First, a choir of international economists claimed that the Baltic currencies had to devalue, but none did. It is now clear that devaluation was neither necessary nor useful. They suffered from financial overheating because of excessive short-term capital inflows, while competitiveness was not all that poor. Their cure to overheating was to reduce capital inflows, which did not require devaluation. Moreover, the exchange rate parity forced the countries to undertake long-overdue structural reforms. The general lesson, says Aslund, is that depreciation is a much over-advertised cure in current macroeconomic discourse.

Second, the purported risk of a vicious, deflationary cycle was never real. For small and open economies such as the Baltics, prices are largely determined by the surrounding markets. Therefore the pass-through of inflation would be great, which means that devaluation would not have effectively enhanced the country’s competitiveness.

Third, the Baltic experience shows that both economically and politically it was better to cut public expenditures than to raise taxes. The most popular budget adjustments were salary and benefit cuts of senior civil servants and state enterprise managers as well as the reduction of public service positions.
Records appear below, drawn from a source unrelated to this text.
{"compound": "Sr₂Pd₃As₃", "space_group": "Immm, No. 71", "method": "r²SCAN", "R at λ = 450 nm [%]": 39, "R at λ = 550 nm [%]": 40, "R at λ = 633 nm [%]": 44, "R at λ = 650 nm [%]": 44}
{"compound": "WMo₆Cr", "space_group": "P4/mmm, No. 123", "method": "r²SCAN", "R at λ = 450 nm [%]": 59, "R at λ = 550 nm [%]": 60, "R at λ = 633 nm [%]": 58, "R at λ = 650 nm [%]": 58}
{"compound": "CuAl₅", "space_group": "P4/mmm, No. 123", "method": "r²SCAN", "R at λ = 450 nm [%]": 85, "R at λ = 550 nm [%]": 83, "R at λ = 633 nm [%]": 78, "R at λ = 650 nm [%]": 78}
{"compound": "Sc₄SnSe₃", "space_group": "I4/mmm, No. 139", "method": "r²SCAN", "R at λ = 450 nm [%]": 38, "R at λ = 550 nm [%]": 38, "R at λ = 633 nm [%]": 37, "R at λ = 650 nm [%]": 37}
BaCu<sub>3</sub>GeO (space group I4/mmm) by r2SCAN+rVV10 => density 7.19 g/cm³, energy above competing phases 111 meV/atom, cohesive energy 4.46 eV/atom, states at Fermi level 0.22 per eV per atom
Co<sub>3</sub>Ge<sub>2</sub> (space group Pnma) by DFT-PBEsol => density 8.89 g/cm³, energy above competing phases 0 meV/atom, states at Fermi level 0.80 per eV per atom
orthorhombic-I hafnium oxide (space group Pbca) by DFT (r2SCAN) => density 10.55 g/cm³, energy above competing phases 15 meV/atom, cohesive energy 7.80 eV/atom; vs experiment: HfO2 (phase not stated): cohesive energy = 7.98 eV per atom (atomization enthalpy at 298 K, from measured heats, thermochemical cycle); HfO2 (tetragonal, P42/nmc): density = 10.01 g/cm³ (high-temperature phase)
pyrochlore yttrium pyrogermanate (space group Fd-3m) by DFT (r2SCAN) => density 5.93 g/cm³, energy above competing phases -48 meV/atom, cohesive energy 6.12 eV/atom
HfVOs (space group Imma) by DFT (r2SCAN) => density 14.35 g/cm³, energy above competing phases 31 meV/atom, cohesive energy 6.92 eV/atom, states at Fermi level 0.82 per eV per atom
NaLiSrZnAs2 (space group P3m1) by r2SCAN+rVV10 => density 4.48 g/cm³, energy above competing phases 0 meV/atom, cohesive energy 2.96 eV/atom
MgRh<sub>5</sub>In<sub>4</sub> (space group C2/m) by DFT (r2SCAN) => density 10.28 g/cm³, energy above competing phases -4 meV/atom, cohesive energy 4.42 eV/atom, states at Fermi level 0.18 per eV per atom
BiCuO<sub>3</sub> (space group R3c) by r2SCAN+U => density 9.05 g/cm³, energy above competing phases 116 meV/atom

Fourth, the countries have shown that their vibrant democracies were perfectly capable of cutting their public expenditures by about one-tenth of GDP in the first year of crisis. These large cuts facilitated structural reforms, and thus not only reduced the capacity but often improved the quality of public services.
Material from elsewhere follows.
Crystal	Space group	Case	Functional	Result
orthorhombic K3CuSn2Si2(100) surface	#59	-	r2SCAN	surface energy 0.37 J/m2
orthorhombic MnGeO4	#65	temperature: 300, mass of: Mn, mass: 28.1	Boltzmann equation in r²SCAN, with Mn's mass set to 28.1	mean width of the phonons, as a share of their frequency, at 300 K by the Boltzmann equation in r2SCAN, with one element's mass changed 0.89 %; share of the lattice thermal conductivity that is tunnelling between modes at 300 K by the Boltzmann equation in r2SCAN, with one element's mass changed 0.58 %; share of the heat-carrying phonons' scattering that is by four-phonon collisions at 300 K by the Boltzmann equation in r2SCAN, with one element's mass changed 3.6 %; free path beyond which half of the heat is carried at 300 K by the Boltzmann equation in r2SCAN, with one element's mass changed 70.8 nm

The fifth lesson learned was from Latvia, which has gone through four government changes in the last three years, but it has not impeded - indeed it accelerated - the resolution of the financial crisis, which was delayed by a quarter from the anti-crisis program that had been adopted in December 2008. Many political scientists take for granted that political stability is good, but it is more important that a government is adequate than that it is stable; a pre-crisis government is rarely a suitable anti-crisis government. Latvia could quickly, through trial and error, form a responsive government.

The Baltic States show that advantages exist for sound macroeconomic policy when reforms of proportional elections lead to multi-party parliaments, coalition governments and leaders who can respond quickly in a time of crisis. The bottom line is that populism is not very popular in a serious crisis. The public understands the severity of the situation and wants a sensible and resolute government that can handle it as forcefully as necessary. Therefore, radical crisis resolution is likely to be a more successful political strategy in a time of economic trouble than populism, as shown by the victory of the Latvian government coalition in the parliamentary elections on Oct. 2, 2010, and of the center-right parties in Lithuania two years earlier.
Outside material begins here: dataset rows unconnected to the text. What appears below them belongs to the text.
[PBEsol] AsGa₃InN₃ [R3m, no. 160]: volume per atom = 14.7 Å³ per atom
[PBEsol] Ti5Cd3 [Cmmm]: Debye temperature from elastic constants = 333.2 K
[PBEsol] Co₈Cr [I4/mmm, no. 139], +2.4% axial strain in the [100] direction (remark: doubtful): cell length c = 3.420 Å, density ρ = 9.143 g/cm^3, average nearest-neighbor distance = 2.451 Å, shortest center-to-vertex distance in the Co coordination polyhedron = 2.450 Å, d_max from Co to its first coordination shell = 2.514 Å, average lateral strain = -0.604 %
[r2SCAN] CoGe₃Ni₃Zr₂ [Amm2, no. 38], +2% biaxial (001) strain at constant perpendicular cell length: average nearest-neighbor distance = 2.502 Å, shortest center-to-vertex distance in the Ni coordination polyhedron = 2.405 Å, d_max from Ni to its first coordination shell = 2.949 Å
[HSE06] Ag₂Au₂BaSe₈Sn₂Sr [P2, no. 3], +1% isotropic strain within the (001) plane: calculated Eg (direct) = 1.142 eV, elastic strain energy = 1.012 meV atom⁻¹, half-trace of the in-plane stress tensor (compression negative) = 0.385 GPa
[LDA] Ge₃Ni₅Pt₃Si₅ [Cm, no. 8]: volume per atom = 13.3 Å³ per atom
[AM05] AsAu₂GaSe₄ [I-4, no. 82]: volume per atom = 25.7 Å³ per atom
[MACE-MPA-0 (machine-learned potential)] B₄Fe₂Mo [Immm, no. 71], -1% isotropic strain within the (001) plane: elastic strain energy = 3.106 meV atom⁻¹, half-trace of the in-plane stress tensor (compression negative) = -6.226 GPa
[HSE06] niobium diboride [R-3m, no. 166]: density of states N(E) averaged over approximately EF ± 0.2 eV = 0.101 states/eV per atom
[PBEsol] AlPt₃Rh₂ [Cmmm, no. 65], in the Pt₃Cu₂Al lattice: density of states N(E) averaged over approximately EF ± 0.4 eV = 1.143 states/eV per atom, VRH shear modulus G = 75.60 GPa, E_Hill = 210.4 GPa, Poisson's ratio νH in the Hill approximation = 0.392, speed of sound (longitudinal, polycrystalline) = 5.029 km/s, isotropic aggregate VS = 2.122 km/s
[r²SCAN+D3(BJ)] C₁₈H₁₈Cl₂N₂O₂ [P-1, no. 2], -3% isotropic strain within the (010) plane: calculated Eg (direct) = 3.099 eV
[HSE12s] silver thiophosphate [I-42m, no. 121], -3% isotropic strain within the (001) plane: calculated energy gap = 2.34 eV; vs experimental value: unstrained Ag3PS4 (Pmn21): band gap 2.43 eV (powder, diffuse reflectance)
[rigid-ion Morse (force field)] monoclinic ZrO2 [P21/c], -4.5% uniaxial strain along [001]: elastic strain energy = 16.58 meV atom⁻¹, uniaxial stress (+ tensile, − compressive) = -10.55 GPa
[OFR2] Al₈AsN₄P₃ [Cm, no. 8], +2.25% axial strain in the [010] direction: volume per atom = 15.0 Å³ per atom
[PBEsol] Fe₂O₉RuSr₃ [P4/mmm, no. 123] (remark: doubtful): E_form = -2.05 eV per atom
[PBEsol] Ni2MnSb [P42/mmc]: density of states N(E) averaged over approximately EF ± 0.4 eV = 0.612 states/eV per atom, spin polarization around the Fermi energy = -14.72 %, maximum site-projected spin moment = 3.563 Bohr magnetons, total-energy difference E − E(ordered Fm-3m) = 152.1 meV atom⁻¹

The radical free-market government in Estonia sat safely throughout the crisis. Democracy has not impeded, but in fact has facilitated, crisis resolution. In this part of the world, free-market, center-right governments have never been stronger.
A final observation concerns the international macroeconomic discussion, which has been superficial and even harmful, indicating an intellectual and moral crisis. Whenever a crisis occurred, a choir of international economists claimed that it was “exactly” like some other recent one. Prominent economists led by The New York Times columnist Paul Krugman claimed that “Latvia is the new Argentina.” A fundamental problem is the inclination to accept a brief list of stylized facts, without bothering to take into account the most elementary facts, which distinguish one crisis from another.

Consequently, Estonia, Latvia and Lithuania can offer Greece and other crisis countries in the eurozone lessons of radical internal devaluation, because for the European and Monetary Union members of the EU, devaluation is not an option. Today, the Baltic crisis resolution exemplifies how it should be done: early, fast and surgically.